--- Extract provided ---
MontrealCorpusTools / mfa-models

Collection of pretrained models for the Montreal Forced Aligner
Creative Commons Attribution 4.0 International
103 stars 19 forks source link

English mfa dictionary and corresponding G2P model #24

Open vivian556123 opened 10 months ago

vivian556123 commented 10 months ago

Hi, I want to use mfa pretrained English_mfa acoustic model and dictionary for alignment. I also want to use the same dictionary for G2P (from text to phoneme). What is the corresponding G2P model for me to transform a text into phoneme? I want to use it for tts inference.

Thanks a lot!

mmcauliffe commented 10 months ago

For US English, the G2P model here: https://mfa-models.readthedocs.io/en/latest/g2p/English/English%20%28US%29%20MFA%20G2P%20model%20v2_0_0a.html was trained on the US pronunciation dictionary here: https://mfa-models.readthedocs.io/en/latest/dictionary/English/English%20%28US%29%20MFA%20dictionary%20v2_0_0a.html. However, do note that the dictionaries and G2P models are optimized for recognition of variation within and across dialects, so I don't know how applicable they would be for a TTS system that would I would imagine benefits for less variation.

iamanigeeit commented 5 months ago

@vivian556123 If you want to generate using python instead of running in batches, you can

from montreal_forced_aligner.g2p.generator import PyniniGenerator
from montreal_forced_aligner.models import G2PModel, ModelManager
language = "english_us_mfa"

# If you haven't downloaded the model
# manager = ModelManager()
# manager.download_model("g2p", language)

model_path = G2PModel.get_pretrained_path(language)
g2p = PyniniGenerator(g2p_model_path=model_path, num_pronunciations=1)
g2p.setup()

Then call g2p.rewriter

>>> g2p.rewriter('my time')
['m aj tʰ aj m', 'm ɑ tʰ aj m', 'm ə tʰ aj m', 'mʲ i tʰ aj m']

However, i think there is no point using the MFA G2P, as the results are not sorted in order of likelihood. In fact, it seems that just mapping every word to the most common pronunciation is more accurate and faster. I would recommend using a different G2P library, as long as the phonemes are compatible (e.g. ARPA). For example https://pypi.org/project/g2p-en/

--- Activity ---
According to the thread on the English MFA dictionary and G2P model, under which license is the collection of pretrained models listed?

--- Information provided ---
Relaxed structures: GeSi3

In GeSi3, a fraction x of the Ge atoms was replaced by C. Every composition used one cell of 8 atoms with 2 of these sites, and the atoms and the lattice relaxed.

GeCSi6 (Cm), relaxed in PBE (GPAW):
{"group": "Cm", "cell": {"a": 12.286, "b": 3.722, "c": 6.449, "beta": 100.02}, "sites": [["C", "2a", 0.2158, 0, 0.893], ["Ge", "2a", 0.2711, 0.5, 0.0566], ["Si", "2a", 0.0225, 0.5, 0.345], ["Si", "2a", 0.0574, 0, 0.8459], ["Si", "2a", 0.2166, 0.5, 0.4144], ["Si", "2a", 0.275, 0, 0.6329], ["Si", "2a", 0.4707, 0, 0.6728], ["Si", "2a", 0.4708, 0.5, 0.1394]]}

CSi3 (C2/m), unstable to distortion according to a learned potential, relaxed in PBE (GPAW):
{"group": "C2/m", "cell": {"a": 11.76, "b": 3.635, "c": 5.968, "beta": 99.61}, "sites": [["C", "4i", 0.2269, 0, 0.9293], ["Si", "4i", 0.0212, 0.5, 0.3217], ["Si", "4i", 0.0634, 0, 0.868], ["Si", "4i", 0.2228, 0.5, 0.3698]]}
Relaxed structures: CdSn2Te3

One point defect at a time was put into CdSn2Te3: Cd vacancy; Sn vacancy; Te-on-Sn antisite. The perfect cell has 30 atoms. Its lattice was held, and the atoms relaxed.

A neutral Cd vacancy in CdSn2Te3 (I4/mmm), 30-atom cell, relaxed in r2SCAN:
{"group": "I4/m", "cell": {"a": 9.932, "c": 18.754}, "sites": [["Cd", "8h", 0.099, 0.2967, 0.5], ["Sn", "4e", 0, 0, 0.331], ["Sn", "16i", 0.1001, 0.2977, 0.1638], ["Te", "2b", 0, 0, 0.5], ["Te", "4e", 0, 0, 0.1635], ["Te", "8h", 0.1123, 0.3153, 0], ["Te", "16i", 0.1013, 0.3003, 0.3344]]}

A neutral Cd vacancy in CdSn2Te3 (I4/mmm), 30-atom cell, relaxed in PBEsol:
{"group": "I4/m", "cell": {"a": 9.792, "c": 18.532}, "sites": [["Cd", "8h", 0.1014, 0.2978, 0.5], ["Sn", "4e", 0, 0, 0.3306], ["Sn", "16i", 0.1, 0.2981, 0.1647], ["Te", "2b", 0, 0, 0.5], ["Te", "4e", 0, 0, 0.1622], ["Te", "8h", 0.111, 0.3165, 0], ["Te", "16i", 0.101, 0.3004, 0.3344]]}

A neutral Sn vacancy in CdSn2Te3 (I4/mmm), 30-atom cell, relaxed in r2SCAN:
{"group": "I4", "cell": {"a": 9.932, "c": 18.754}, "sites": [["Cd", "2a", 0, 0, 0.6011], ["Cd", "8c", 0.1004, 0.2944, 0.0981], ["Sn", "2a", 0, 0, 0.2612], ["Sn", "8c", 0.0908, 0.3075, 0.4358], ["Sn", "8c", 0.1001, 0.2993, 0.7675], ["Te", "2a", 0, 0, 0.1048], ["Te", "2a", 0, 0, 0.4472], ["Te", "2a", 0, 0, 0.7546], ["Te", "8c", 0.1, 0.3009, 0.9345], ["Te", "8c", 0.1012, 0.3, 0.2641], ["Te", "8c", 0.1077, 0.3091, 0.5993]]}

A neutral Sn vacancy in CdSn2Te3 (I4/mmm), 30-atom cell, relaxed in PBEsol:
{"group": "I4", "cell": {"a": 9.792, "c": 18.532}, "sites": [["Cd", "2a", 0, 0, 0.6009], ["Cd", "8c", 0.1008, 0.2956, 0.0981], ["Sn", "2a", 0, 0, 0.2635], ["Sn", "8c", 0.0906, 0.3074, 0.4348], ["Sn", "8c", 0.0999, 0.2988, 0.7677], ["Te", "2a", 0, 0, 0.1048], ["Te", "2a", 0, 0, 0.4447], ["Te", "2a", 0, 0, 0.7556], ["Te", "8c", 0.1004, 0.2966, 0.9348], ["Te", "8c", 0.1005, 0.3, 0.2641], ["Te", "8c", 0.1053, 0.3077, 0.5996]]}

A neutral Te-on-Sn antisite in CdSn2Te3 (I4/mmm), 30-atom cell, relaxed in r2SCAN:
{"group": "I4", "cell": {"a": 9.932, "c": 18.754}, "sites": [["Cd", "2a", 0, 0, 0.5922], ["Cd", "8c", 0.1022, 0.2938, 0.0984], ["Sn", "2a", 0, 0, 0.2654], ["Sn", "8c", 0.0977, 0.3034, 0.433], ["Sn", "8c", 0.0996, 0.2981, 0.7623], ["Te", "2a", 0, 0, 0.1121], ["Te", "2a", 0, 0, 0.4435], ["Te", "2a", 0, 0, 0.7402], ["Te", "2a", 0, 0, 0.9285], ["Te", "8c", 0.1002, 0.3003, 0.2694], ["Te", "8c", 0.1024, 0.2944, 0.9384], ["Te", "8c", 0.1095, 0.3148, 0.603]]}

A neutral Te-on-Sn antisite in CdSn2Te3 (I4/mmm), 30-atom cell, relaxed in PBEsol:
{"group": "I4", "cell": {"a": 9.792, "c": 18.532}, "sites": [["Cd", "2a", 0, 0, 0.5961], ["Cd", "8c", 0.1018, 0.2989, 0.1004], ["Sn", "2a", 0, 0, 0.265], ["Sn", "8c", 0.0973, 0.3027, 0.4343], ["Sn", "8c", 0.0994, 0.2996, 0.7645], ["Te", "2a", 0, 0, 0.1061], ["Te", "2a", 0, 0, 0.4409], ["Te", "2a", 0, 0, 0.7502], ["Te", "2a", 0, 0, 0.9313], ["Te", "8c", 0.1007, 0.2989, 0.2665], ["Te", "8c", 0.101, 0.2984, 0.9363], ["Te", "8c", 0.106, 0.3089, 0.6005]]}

--- Exercise response ---
Creative Commons Attribution 4.0 International